| ASSIGNMENT |
Below is a listing. Quote from it, exactly, the lines from the one containing "AgLiBaGeSe4 (I-4), +1%" down to the one containing "NbWAl2N4 (P3m1) /", both ends included, and nothing else.

| DATASET EXCERPTS |

-- -- --

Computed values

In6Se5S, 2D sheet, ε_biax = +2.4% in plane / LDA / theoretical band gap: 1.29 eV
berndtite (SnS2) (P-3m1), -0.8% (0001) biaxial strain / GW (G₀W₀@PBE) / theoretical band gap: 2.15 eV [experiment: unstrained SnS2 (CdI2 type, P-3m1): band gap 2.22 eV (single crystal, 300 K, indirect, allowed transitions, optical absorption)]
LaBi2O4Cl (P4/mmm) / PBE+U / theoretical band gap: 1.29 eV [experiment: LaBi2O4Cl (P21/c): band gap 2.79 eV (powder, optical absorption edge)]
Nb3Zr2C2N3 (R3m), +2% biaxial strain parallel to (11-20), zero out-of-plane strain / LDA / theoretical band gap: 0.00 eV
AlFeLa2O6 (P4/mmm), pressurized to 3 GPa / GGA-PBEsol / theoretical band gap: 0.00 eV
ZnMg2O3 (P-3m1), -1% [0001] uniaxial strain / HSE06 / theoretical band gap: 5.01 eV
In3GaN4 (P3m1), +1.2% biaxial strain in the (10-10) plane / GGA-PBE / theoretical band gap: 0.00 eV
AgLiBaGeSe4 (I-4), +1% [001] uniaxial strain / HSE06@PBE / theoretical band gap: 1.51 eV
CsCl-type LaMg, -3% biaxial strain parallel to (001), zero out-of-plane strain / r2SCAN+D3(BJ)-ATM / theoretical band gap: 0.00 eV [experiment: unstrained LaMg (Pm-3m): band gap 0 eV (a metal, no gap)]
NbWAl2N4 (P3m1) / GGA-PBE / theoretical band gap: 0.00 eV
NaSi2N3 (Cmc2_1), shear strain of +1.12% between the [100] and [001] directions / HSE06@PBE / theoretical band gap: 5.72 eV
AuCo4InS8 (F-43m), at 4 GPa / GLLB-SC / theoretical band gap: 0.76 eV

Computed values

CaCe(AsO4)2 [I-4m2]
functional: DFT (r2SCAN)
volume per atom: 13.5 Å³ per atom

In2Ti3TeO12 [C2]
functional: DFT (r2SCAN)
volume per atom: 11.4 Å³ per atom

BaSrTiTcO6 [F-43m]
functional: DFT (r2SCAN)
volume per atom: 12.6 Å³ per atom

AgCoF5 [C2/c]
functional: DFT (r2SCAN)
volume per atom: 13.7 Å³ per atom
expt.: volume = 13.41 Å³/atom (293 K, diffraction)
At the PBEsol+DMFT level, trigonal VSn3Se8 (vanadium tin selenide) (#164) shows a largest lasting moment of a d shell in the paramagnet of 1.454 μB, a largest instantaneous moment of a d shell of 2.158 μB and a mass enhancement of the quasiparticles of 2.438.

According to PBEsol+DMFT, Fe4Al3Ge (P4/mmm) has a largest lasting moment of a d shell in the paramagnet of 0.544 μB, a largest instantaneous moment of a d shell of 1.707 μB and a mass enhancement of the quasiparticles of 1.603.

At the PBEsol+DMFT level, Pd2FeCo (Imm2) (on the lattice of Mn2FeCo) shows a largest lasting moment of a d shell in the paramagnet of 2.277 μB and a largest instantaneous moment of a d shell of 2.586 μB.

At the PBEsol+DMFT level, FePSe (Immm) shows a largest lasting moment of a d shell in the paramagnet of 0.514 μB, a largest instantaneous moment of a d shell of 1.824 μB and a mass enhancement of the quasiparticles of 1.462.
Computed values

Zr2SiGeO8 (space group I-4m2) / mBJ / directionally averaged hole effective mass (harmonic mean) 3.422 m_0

-- -- --

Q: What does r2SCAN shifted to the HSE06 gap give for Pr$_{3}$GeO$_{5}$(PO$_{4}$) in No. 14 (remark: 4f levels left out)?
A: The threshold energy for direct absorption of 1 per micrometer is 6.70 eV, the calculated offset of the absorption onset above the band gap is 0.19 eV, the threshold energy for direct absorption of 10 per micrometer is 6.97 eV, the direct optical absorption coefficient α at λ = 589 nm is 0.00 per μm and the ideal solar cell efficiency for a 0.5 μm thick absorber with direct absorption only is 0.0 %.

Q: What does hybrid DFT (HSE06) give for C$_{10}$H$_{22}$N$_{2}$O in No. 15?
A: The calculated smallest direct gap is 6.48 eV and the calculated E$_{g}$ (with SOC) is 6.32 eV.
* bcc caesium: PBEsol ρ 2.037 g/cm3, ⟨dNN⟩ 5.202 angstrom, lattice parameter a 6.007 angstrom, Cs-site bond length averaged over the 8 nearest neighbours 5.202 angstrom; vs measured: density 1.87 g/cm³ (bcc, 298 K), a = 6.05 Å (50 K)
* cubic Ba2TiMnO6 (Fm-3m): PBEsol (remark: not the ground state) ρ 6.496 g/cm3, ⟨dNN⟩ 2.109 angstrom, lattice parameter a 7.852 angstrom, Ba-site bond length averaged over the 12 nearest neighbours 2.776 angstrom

-- -- --

| FINISHED EXERCISE |
AgLiBaGeSe4 (I-4), +1% [001] uniaxial strain / HSE06@PBE / theoretical band gap: 1.51 eV
CsCl-type LaMg, -3% biaxial strain parallel to (001), zero out-of-plane strain / r2SCAN+D3(BJ)-ATM / theoretical band gap: 0.00 eV [experiment: unstrained LaMg (Pm-3m): band gap 0 eV (a metal, no gap)]
NbWAl2N4 (P3m1) / GGA-PBE / theoretical band gap: 0.00 eV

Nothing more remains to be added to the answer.